Canadian Prime Minister Pierre Trudeau is going to Washington Monday to meet President Carter for the first time and to tell Americans that Canada can survive as a united country.
Trudeau and Carter are expected to hold four hours of discussions during the 2 1/2-day visit, and Trudeau will address Congress Tuesday, the Canadian prime minister ever to do so.
Officials in both countries say that the economic and cultural squabbles of recent years are largely past and that the two leaders will be sizing each other up to see how well they can get along.
They list a range of subjects to be discussed, from environmental problems along the U.S.-Canadian border to world arms limits - but they say that U.S. interest will focus on Trudeau's response to Canada's constitution crisis created by the election of a separatist government in Quebec Province.
Trudeau insists that he will not use his 20-minute speech to Congress to reply directly to Quebec Premier Rene Levesque, who went to New York last month to tell influental bankers and investors there why he wants to make the French-speaking province an independent republic.
The speech to Congress is seen here by many as potentially one of the most important of Trudeau's political career. It will be broadcast live on the country's public-owned national television network.
Levesque urged members of the Economic Club of New York to continue investing in Quebec. He said their investments would be secure, even if Quebec gains independence and the 110-year-old Canadian confederation collapses. There were outraged responses from Canadian federalists here over his comparison of his campaign for independence with the American Revolution.
Canadian authorities say the crisis over Quebec will be "of intense interest" in the United States.
"He can't reply directly to Levesque but he will want to tell Carter and the Congress of his expectations for Canada's future," a senior offical said. "There is bound to be a lot of interest in the national political integrity of this country."
State Department official say Americans will want to hear where Trudeau thinks confederation is going and what it means for the United States.
"Instinctively Americans are not separatists and will listen very attentively to what Trudeau says about the future of Canada," one said.
Trudeau is said to be worrying over how to present his case for national unity at home while speaking in a foreign country.
He can easily fuel further separatist sentiments in Quebec by coming down too hard on Levesque. He cannot understate the seriousness of the crisis, however, particularly following a decision this week by the Royal Bank of Canada, one of the country's largest chartered banks, to move part of its head office operation from the Quebec metropolis of Montreal to Toronto, the most important city of English Canada. The move includes the bank's investments, international money markets and corporate marketing and development sections.
The Trudeau visit is regarded here as the beginning of friendier Canadian American relations. For the first time, there is no list of so-called "irritants" to be dealt with.
"It is fair to say that several years ago there was some concern on both sides over the way the relationship was going," a U.S. official said. "But now attitudes have changed and there is a more favorable feeling."
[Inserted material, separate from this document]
DFT results

Calculations on the LaCl3⁻ + PH3 dissociation channel of gas-phase LaCl3(PH3)⁻ with ωB97M-V//ωB97X-D3(BJ) (remark: not checked against measurements) yield a D(0 K) of 0.24 eV. With ωB97M-V//ωB97X-D3(BJ), we obtain for the gas-phase dissociation InH3(NH3)⁺ (in loosely held pieces) → InH3 + NH3⁺ (remark: not checked against measurements) a D(0 K) of 2.84 eV. With ωB97M-V//ωB97X-D3(BJ), we obtain for the gas-phase dissociation HfH(NMe2)2⁺ → HfH(NMe2)⁺ + NMe2 (remark: not checked against measurements) a D(0 K) of 4.56 eV. With ωB97M-V//ωB97X-D3(BJ), we obtain for the gas-phase dissociation MoCpMe2⁻ → MoCpMe⁻ + CH3 (remark: not checked against measurements; a ground state's spin is unsure) a D(0 K) of 2.71 eV. Calculations on the gas-phase dissociation BCl2(OSiMe3)⁺ → BCl(OSiMe3)⁺ + Cl with ωB97M-V//ωB97X-D3(BJ) (remark: not checked against measurements) yield a D(0 K) of 1.29 eV. Calculations on the gas-phase dissociation ZrF4(C2H4)⁺ (in loosely held pieces) → ZrF4⁺ + C2H4 with ωB97M-V//ωB97X-D3(BJ) (remark: not checked against measurements) yield a D(0 K) of 4.01 eV. With ωB97M-V//ωB97X-D3(BJ), we obtain for the gas-phase dissociation Cu(acac)(SMe2)⁺ → Cu(SMe2)⁺ + acac (acac: acetylacetonato) (remark: not checked against measurements; the double hybrid and the other functionals disagree) a D(0 K) of 2.99 eV. With ωB97M-V//ωB97X-D3(BJ), we obtain for the gas-phase dissociation TaO(OMe)2⁺ → Ta(OMe)2 + O⁺ (remark: not checked against measurements; a ground state's spin is unsure) a D(0 K) of 14.02 eV. Calculations on the neutral loss of FeH(CO)2 from rearranged gaseous FeH2(CO)2⁺ yielding H⁺ with ωB97M-V//ωB97X-D3(BJ) (remark: not checked against measurements; a ground state's spin is unsure) yield a D(0 K) of 9.37 eV. With ωB97M-V//ωB97X-D3(BJ), we obtain for the gas-phase dissociation AlH2(NH2)⁺ → AlH(NH2)⁺ + H (remark: not checked against measurements) a D(0 K) of 0.95 eV. With ωB97M-V//ωB97X-D3(BJ), we obtain for the gas-phase dissociation NO3⁺ (in loosely held pieces) → NO2⁺ + O (parent molecule: the neutral radical of the nitrato ligand) (remark: not checked against measurements) a D(0 K) of 0.22 eV. Calculations on the gas-phase dissociation SbEt2⁻ → SbEt + C2H5⁻ with ωB97M-V//ωB97X-D3(BJ) (remark: not checked against measurements) yield a D(0 K) of 3.35 eV. With ωB97M-V//ωB97X-D3(BJ), we obtain for the gas-phase dissociation ScEtCl2⁻ (rearranged) → ScEtCl⁻ + Cl (remark: not checked against measurements) a D(0 K) of 5.61 eV. With ωB97M-V//ωB97X-D3(BJ), we obtain for the gas-phase dissociation Rh(CO)(CNMe)⁺ → Rh(CNMe)⁺ + CO (CNMe: methyl isocyanide) (remark: not checked against measurements; a ground state's spin is unsure) a D(0 K) of 1.26 eV. With ωB97M-V//ωB97X-D3(BJ), we obtain for gas-phase bond cleavage in MoOClI⁻ yielding MoClI + O⁻ (remark: not checked against measurements; unsure, as CCSD(T) disagrees) a D(0 K) of 7.36 eV. With ωB97M-V//ωB97X-D3(BJ), we obtain for gas-phase bond cleavage in TaO2Cl⁻ yielding TaOCl + O⁻ (remark: not checked against measurements; a ground state's spin is unsure; spin-contaminated; lacks the spin-orbit correction) a D(0 K) of 8.18 eV.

U.S. officials say they have adjusted to Canada's gradual phase-out of oil exports and its increase in oil and gas prices to world market levels.
American fears over restrictions on foreign investment in Canada have subsided and the cultural feud that centered around the tax status of Time magazine has ended. Time killed its Canadian news section but continues to profit from domestic advertising in the U.S. edition sold here.
There has been a temporary truce in the dispute over U.S. border television stations selling advertising in Canadian markets. Canada has stopped randomly stripping commercials from programs beamed into the country by U.S. stations.
Both countries expect further progress this year on a five-year-old joint program to clean up the Great Lakes.
In addition, a major decision will be made this fall on the transportation of natural gas from Alaskan gas fields. The alternatives area trans-Alaska gas pipeline with liquefied natural gas shipped to U.S. destinations in tankers, or a pipeline through the Mackenzie River valley in the Northwest Territories.
There will be discussions of the proposed Garrison Dam project in North Dakota, which is seen by Canada as a potential pollutant of rivers in Manitoba Province.
The number of day-to-day contacts between top government officials in both countries increased dramatically with the arrival of Gerald Ford in 1974, and the expectation is that Trudeau's relations with Carter will be relaxed and friendly.